1. A MAC address (IEEE 802) is 48 bits long. The space for the local identifier in an IPv6 address is 64 bits. The EUI-64 standard explains how to stretch IEEE 802 addresses from 48 to 64 bits, by inserting the 16 bits 0xFFFE at the 24th bit of the IEEE 802.

2. By doing so, transforming MAC address 00-0C-29-C2-52-FF using the EUI-64 standards leads to 00-0C-29-FF-FE-C2-52-FF.

3. Using IPv6 notation, we get 000C:29FF:FEC2:52FF

4. Invert the universal bit ("u" bit) in the 6th position of the first octet. Thus the result is: 020c:29ff:fec2:52ff.
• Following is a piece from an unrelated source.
0.5673], ["O", 0.2253, 0.0467, 0.961], ["O", 0.7516, 0.1272, 0.5288], ["O", 0.1054, 0.0022, 0.4636], ["B", 0.328, 0.7554, 0.8932], ["O", 0.6986, 0.6603, 0.6569], ["O", 0.8588, 0.3972, 0.9799], ["O", 0.1677, 0.8696, 0.646], ["O", 0.7179, 0.0903, 0.8675], ["O", 0.038, 0.2067, 0.8754], ["O", 0.7124, 0.1815, 0.4637], ["O", 0.9044, 0.8654, 0.4383], ["O", 0.4219, 0.3274, 0.8386], ["O", 0.8423, 0.5426, 0.8115], ["O", 0.5962, 0.4793, 0.7711], ["B", 0.1829, 0.9963, 0.8699], ["O", 0.3677, 0.8593, 0.9903], ["B", 0.0654, 0.3382, 0.5606], ["O", 0.8535, 0.376, 0.5074], ["O", 0.5205, 0.6912, 0.9593], ["O", 0.5479, 0.6288, 0.5291], ["B", 0.3425, 0.2534, 0.757], ["O", 0.6957, 0.5411, 0.7134], ["O", 0.1925, 0.578, 0.964], ["B", 0.4288, 0.97, 0.5777], ["O", 0.2154, 0.7341, 0.5744], ["O", 0.4684, 0.8693, 0.7322], ["O", 0.504, 0.8804, 0.5], ["O", 0.1272, 0.9484, 0.9031], ["B", 0.7605, 0.7884, 0.5079], ["O", 0.3946, 0.8923, 0.6064], ["O", 0.6081, 0.1169, 0.9814], ["O", 0.0725, 0.0332, 0.6162], ["O", 0.0478, 0.8441, 0.589], ["B", 0.714, 0.551, 0.6731], ["B", 0.235, 0.3703, 0.8923], ["O", 0.0654, 0.2393, 0.674], ["O", 0.0371, 0.5614, 0.8386], ["O", 0.5399, 0.9587, 0.5624], ["O", 0.7378, 0.0116, 0.7197], ["O", 0.3554, 0.0575, 0.5658], ["O", 0.1701, 0.2471, 0.4617], ["B", 0.8922, 0.4466, 0.5386], ["O", 0.8929, 0.4495, 0.8716]]}, "structure_after_r2scan": {"lattice_angstrom": [[11.361, 0.0, 0.0], [0.0, 11.361, 0.0], [0.0, 0.0, 33.581]], "sites_fractional": [["Ge", 0.9564, 0.0084, 0.4415], ["Ge", 0.2614, 0.2729, 0.418], ["Ge", 0.0247, 0.5254, 0.4198], ["Ge", 0.2145, 0.7501, 0.4231], ["Ge", 0.5105, 0.0068, 0.436], ["Ge", 0.7584, 0.2462, 0.4177], ["Ge", 0.4743, 0.4722, 0.4231], ["Ge", 0.774, 0.7854, 0.4209], ["Ge", 0.129, 0.3853, 0.377], ["Ge", 0.3768, 0.1118, 0.3859], ["Ge", 0.1193, 0.8773, 0.3745], ["Ge", 0.3752, 0.6365, 0.3841], ["Ge", 0.6173, 0.3672, 0.3796], ["Ge", 0.8906, 0.1175, 0.3794], ["Ge", 0.6252, 0.8968, 0.3828], ["Ge", 0.8701, 0.626, 0.3824], ["Ge", 0.0057, 0.2538, 0.3381], ["Ge", 0.2512, 0.0047, 0.3383], ["Ge", 0.9929, 0.7465, 0.3377], ["Ge", 0.2568, 0.5104, 0.3379], ["Ge", 0.4913, 0.2409, 0.3393], ["Ge", 0.755, 0.0007, 0.3379], ["Ge", 0.5065, 0.7572, 0.341], ["Ge", 0.7471, 0.4981, 0.3397], ["Ge", 0.125, 0.125, 0.296], ["Ge", 0.375, 0.375, 0.296], ["Ge", 0.125, 0.625, 0.296], ["Ge", 0.375, 0.875, 0.296], ["Ge", 0.625, 0.125, 0.296], ["Ge", 0.875, 0.375, 0.296], ["Ge", 0.625, 0.625, 0.296], ["Ge", 0.875, 0.875, 0.296], ["Ge", 0.0, 0.0, 0.2537], ["Ge", 0.25, 0.25, 0.2537], ["Ge", 0.0, 0.5, 0.2537], ["Ge", 0.25, 0.75, 0.2537], ["Ge", 0.5, 0.0, 0.2537], ["Ge", 0.75, 0.25, 0.2537], ["Ge", 0.5, 0.5, 0.2537], ["Ge", 0.75, 0.75, 0.2537], ["Ge", 0.125, 0.375, 0.2114], ["Ge", 0.375, 0.125, 0.2114], ["Ge", 0.125, 0.875, 0.2114], ["Ge", 0.375, 0.625, 0.2114], ["Ge", 0.625, 0.375, 0.2114], ["Ge", 0.875, 0.125, 0.2114], ["Ge", 0.625, 0.875, 0.2114], ["Ge", 0.875, 0.625, 0.2114], ["Ge", 0.0, 0.25, 0.1692], ["Ge", 0.25, 0.0, 0.1692], ["Ge", 0.0, 0.75, 0.1692], ["Ge", 0.25, 0.5, 0.1692], ["Ge", 0.5, 0.25, 0.1692], ["Ge", 0.75, 0.0, 0.1692], ["Ge", 0.5, 0.75, 0.1692], ["Ge", 0.75, 0.5, 0.1692], ["Ge", 0.125, 0.125, 0.1269], ["Ge", 0.375, 0.375, 0.1269], ["Ge", 0.125, 0.625, 0.1269], ["Ge", 0.375, 0.875, 0.1269], ["Ge", 0.625, 0.125, 0.1269], ["Ge", 0.875, 0.375, 0.1269], ["Ge", 0.625, 0.625, 0.1269], ["Ge", 0.875, 0.875, 0.1269], ["Ge", 0.9958, 0.0069, 0.0832], ["Ge", 0.2457, 0.2504, 0.083], ["Ge", 0.0085, 0.4952, 0.0845], ["Ge", 0.2479, 0.7499, 0.0867], ["Ge", 0.5027, 0.001, 0.0847], ["Ge", 0.7479, 0.244, 0.0834], ["Ge", 0.5018, 0.4955, 0.0847], ["Ge", 0.7539, 0.7461, 0.085], ["Ge", 0.1177, 0.3671, 0.037], ["Ge", 0.3753, 0.126, 0.0426], ["Ge", 0.1215, 0.8735, 0.0456], ["Ge", 0.3741, 0.625, 0.0467], ["Ge", 0.617, 0.3624, 0.0413], ["Ge", 0.8664, 0.1237, 0.0362], ["Ge", 0.6273, 0.8707, 0.0441], ["Ge", 0.8897, 0.6257, 0.0445], ["Ge", 0.9539, 0.2789, 0.9922], ["Ge", 0.2691, 0.9743, 0.0071], ["Ge", 0.9896, 0.7713, 0.0001], ["Ge", 0.2503, 0.5064, 0.0047], ["Ge", 0.5015, 0.2302, 0.9948], ["Ge", 0.764, 0.9641, 0.998], ["Ge", 0.479, 0.7656, 0.0059], ["Ge", 0.7648, 0.4861, 0.0119], ["O", 0.2597, 0.2482, 0.7878], ["B", 0.0292, 0.2413, 0.911], ["B", 0.6099, 0.6912, 0.623], ["O", 0.2559, 0.1844, 0.5124], ["B", 0.1814, 0.9324, 0.4807], ["O", 0.2634, 0.0949, 0.8961], ["O", 0.1161, 0.3245, 0.9146], ["B", 0.7194, 0.9794, 0.7557], ["B", 0.6628, 0.1105, 0.7008], ["O", 0.4704, 0.4732, 0.5665], ["O", 0.0097, 0.6457, 0.5533], ["B", 0.9313, 0.0768, 0.6126], ["B", 0.5457, 0.5666, 0.564], ["B", 0.7795, 0.1251, 0.4911], ["O", 0.1342, 0.6241, 0.4354], ["O", 0.3169, 0.343, 0.5814], ["O", 0.6926, 0.8621, 0.5298], ["O", 0.2366, 0.3403, 0.6452], ["O", 0.1527, 0.0281, 0.7622], ["B", 0.6064, 0.4718, 0.7342], ["B", 0.1555, 0.6863, 0.95], ["O", 0.1017, 0.4875, 0.7627], ["O", 0.2678, 0.5385, 0.5696], ["O", 0.3712, 0.7234, 0.7463], ["O", 0.6513, 0.5621, 0.9275], ["O", 0.5672, 0.1553, 0.7212], ["B", 0.2884, 0.3008, 0.8233], ["B", 0.2027, 0.0234, 0.9242], ["B", 0.0705, 0.7333, 0.5715], ["O", 0.9042, 0.1735, 0.6356], ["B", 0.1842, 0.4665, 0.7336], ["O", 0.43, 0.8619, 0.4408], ["O", 0.6418, 0.6817, 0.7938], ["O", 0.8702, 0.0624, 0.578], ["O", 0.7889, 0.5118, 0.6631], ["B", 0.5592, 0.594, 0.7931], ["O", 0.0333, 0.1344, 0.8066], ["B", 0.6872, 0.2693, 0.8766], ["O", 0.8351, 0.5384, 0.5405], ["B", 0.7715, 0.0908, 0.8564], ["O", 0.1162, 0.2847, 0.5902], ["O", 0.7777, 0.3456, 0.8838], ["O", 0.585, 0.3136, 0.8617], ["B", 0.7898, 0.4546, 0.8667], ["O", 0.3678, 0.8602, 0.9115], ["O", 0.7001, 0.179, 0.5938], ["B", 0.579, 0.8986, 0.5323], ["O", 0.3422, 0.7081, 0.8622], ["O", 0.5318, 0.6498, 0.8792], ["B", 0.5317, 0.2672, 0.7292], ["B", 0.7088, 0.2098, 0.6331], ["O", 0.4402, 0.2706, 0.9479], ["O", 0.3595, 0.4421, 0.974], ["O", 0.0726, 0.284, 0.5193], ["O", 0.6978, 0.5317, 0.8609], ["B", 0.285, 0.0784, 0.5278], ["O", 0.2413, 0.9746, 0.5131], ["O", 0.8511, 0.7368, 0.5205], ["B", 0.9682, 0.2494, 0.6586], ["B", 0.4445, 0.6568, 0.851], ["B", 0.8976, 0.6412, 0.5386], ["O", 0.4451, 0.6813, 0.4738], ["B", 0.9683, 0.1592, 0.8396], ["O", 0.4278, 0.2877, 0.7484], ["B", 0.4608, 0.0306, 0.8269], ["O", 0.3121, 0.381, 0.9072], ["O", 0.4555, 0.9479, 0.856], ["O", 0.7622, 0.9719, 0.8511], ["O", 0.0626, 0.7621, 0.9532], ["O", 0.2418, 0.6975, 0.9227], ["O", 0.4985, 0.1418, 0.8338], ["O", 0.8089, 0.9545, 0.7813], ["O", 0.1963, 0.0247, 0.8306], ["O", 0.4573, 0.6079, 0.8144], ["O", 0.8622, 0.3554, 0.4324], ["O", 0.5068, 0.0109, 0.9224], ["O", 0.7983, 0.7863, 0.823], ["B", 0.2781, 0.656, 0.5774], ["O", 0.2892, 0.1477, 0.7261], ["B", 0.4559, 0.8019, 0.4747], ["B", 0.3548, 0.4532, 0.5727], ["B", 0.2078, 0.8895, 0.6761], ["O", 0.6669, 0.6012, 0.9947], ["O", 0.8771, 0.8661, 0.9851], ["B", 0.8923, 0.4002, 0.4689], ["B", 0.9233, 0.5607, 0.8228], ["O", 0.5449, 0.7924, 0.618], ["O", 0.7224, 0.327, 0.642], ["B", 0.5193, 0.6, 0.491], ["O", 0.9673, 0.2113, 0.9444], ["B", 0.4935, 0.9499, 0.76], ["O", 0.1709, 0.3684, 0.7115], ["B", 0.7883, 0.9045, 0.8182], ["B", 0.1625, 0.313, 0.6759], ["O", 0.6098, 0.6006, 0.5965], ["O", 0.1994, 0.3267, 0.8494], ["O", 0.2778, 0.5424, 0.7291], ["B", 0.4348, 0.7972, 0.6025], ["B", 0.5965, 0.0311, 0.948], ["O", 0.1884, 0.9937, 0.6944], ["B", 0.4936, 0.2575, 0.8433], ["O", 0.6796, 0.1292, 0.6616], ["B", 0.808, 0.3946, 0.6579], ["B", 0.2221, 0.3208, 0.6052], ["O", 0.7073, 0.7573, 0.4684], ["O", 0.8827, 0.067, 0.4833], ["O", 0.3666, 0.371, 0.4393], ["O", 0.2025, 0.6623, 0.7816], ["B", 0.6119, 0.6241, 0.9597], ["O", 0.8494, 0.1559, 0.8345], ["O", 0.611, 0.9411, 0.7671], ["O", 0.9743, 0.4878, 0.4684], ["B", 0.1621, 0.2401, 0.4963], ["B", 0.21, 0.0564, 0.7282], ["O", 0.5457, 0.5024, 0.4694], ["B", 0.3684, 0.8159, 0.7206], ["O", 0.6929, 0.9593, 0.9505], ["O", 0.3838, 0.6921, 0.5928], ["O", 0.6046, 0.3589, 0.7197], ["B", 0.2845, 0.6421, 0.7524], ["O", 0.9177, 0.3545, 0.6686], ["B", 0.1128, 0.5836, 0.7874], ["B", 0.3665, 0.3646, 0.9429], ["B", 0.4472, 0.9403, 0.8965], ["B", 0.0593, 0.8941, 0.6196], ["B", 0.1297, 0.0671, 0.7996], ["B", 0.6242, 0.5803, 0.8883], ["O", 0.4262, 0.9991, 0.789], ["O", 0.2915, 0.8117, 0.6892], ["O", 0.21, 0.8196, 0.4703], ["B", 0.7575, 0.6872, 0.8043], ["B", 0.7688, 0.1223, 0.5672], ["O", 0.9489, 0.3776, 0.5656], ["O", 0.2024, 0.0331, 0.9636], ["O", 0.7348, 0.1301, 0.5283], ["O", 0.1015, 0.0022, 0.4607], ["B", 0.3175, 0.7573, 0.8986], ["O", 0.6732, 0.6841, 0.6571], ["O", 0.8532, 0.3946, 0.9799], ["O", 0.1438, 0.8502, 0.6443], ["O", 0.7, 0.1496, 0.8824], ["O", 0.0162, 0.1795, 0.8762], ["O", 0.7112, 0.1768, 0.4617], ["O", 0.9058, 0.8625, 0.4345], ["O", 0.4007, 0.326, 0.834], ["O", 0.8338, 0.5959, 0.7981], ["O", 0.5679, 0.4923, 0.7719], ["B", 0.193, 0.0268, 0.8702], ["O", 0.3722, 0.8696, 0.9907], ["B", 0.0493, 0.3139, 0.5577], ["O", 0.8451, 0.3631, 0.5039], ["O", 0.5237, 0.7053, 0.9591], ["O", 0.5663, 0.6192, 0.528], ["B", 0.327, 0.2254, 0.7543], ["O", 0.6437, 0.5631, 0.7116], ["O", 0.1526, 0.5942, 0.9767], ["B", 0.4307, 0.9858, 0.5716], ["O", 0.1905, 0.7336, 0.5718], ["O", 0.4423, 0.9086, 0.726], ["O", 0.4901, 0.8586, 0.5084], ["O", 0.1344, 0.956, 0.8978], ["B", 0.7493, 0.7823, 0.5061], ["O", 0.3802, 0.9025, 0.5953], ["O", 0.5976, 0.1194, 0.9767], ["O", 0.0175, 0.0047, 0.6258], ["O", 0.0138, 0.8243, 0.5901], ["B", 0.702, 0.582, 0.6765], ["B", 0.2108, 0.3436, 0.8898], ["O", 0.0796, 0.2265, 0.6707], ["O", 0.0358, 0.5981, 0.8177], ["O", 0.5477, 0.9759, 0.5612], ["O", 0.739, 0.0386, 0.721], ["O", 0.3655, 0.0773, 0.5576], ["O", 0.1532, 0.2605, 0.4566], ["B", 0.8772, 0.4265, 0.5373], ["O", 0.8996, 0.4846, 0.8536]]}, "definitions": "The barrier for holes is the channel's valence edge less the insulator's, and that for electrons is the insulator's conduction edge less the channel's. By our own rule, the glass's valence edge passes over one filled level for every 20 anions, which in oxides usually puts it 0.2 to 0.7 eV under the highest, and with nitrogen can put it further. Its conduction edge passes over up to as many empty levels that are spread over fewer than ten atoms.", "run_times": ["r²SCAN and HSE06 on the channel's crystal in our DFT code (8 atoms): 44 s on 16 vCPUs (Intel Xeon).", "melt, quench and vibrations of the glass with PET-MAD, 6 runs (130 atoms): 1,594 to 1,760 s each on 4 vCPUs (Intel Xeon).", "r²SCAN relaxation of the glass in our DFT code, 6 runs (130 atoms): 505 to 1,236 s each on 16 vCPUs (AMD EPYC, Intel Xeon).", "levels of the glass in our DFT code, once with HSE06 and twice with dielectric-dependent PBE0, 6 runs (130 atoms): 222 to 370 s each on 16 vCPUs (AMD EPYC, Intel Xeon).", "melt and quench of the insulator on the channel with PET-MAD, 10 runs (264 atoms): 1,296 to 1,881 s each on 16 vCPUs (AMD EPYC).", "r²SCAN relaxation of the stack in our DFT code, 10 runs (264 atoms): 231 to 494 s each on 16 vCPUs (AMD EPYC, Intel Xeon)."]}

5. The second phase of creating automatically a link-local address is to prefix the well-known prefix fe80::/64 to the identifier resulting from phase one

Finally we obtain fe80::20c:29ff:fec2:52ff

1 comment:

Brian said...

Mr. Gulati,

Thank you for producing such an informative blog. As I slog my way through learning IPv6, your postings have been very helpful. I have a question though. You mention that the universal bit is the 6th bit in the first octet (from the right it would seem). I've found an article on Cisco from 2004 which agrees with what you say, but I've also found a CCIE blog and text in "The TCP/IP Guide", which both say the universal bit is the 7th bit from the left, in the first octet (2nd bit from the right in the first octet). Can you help clarify which it is?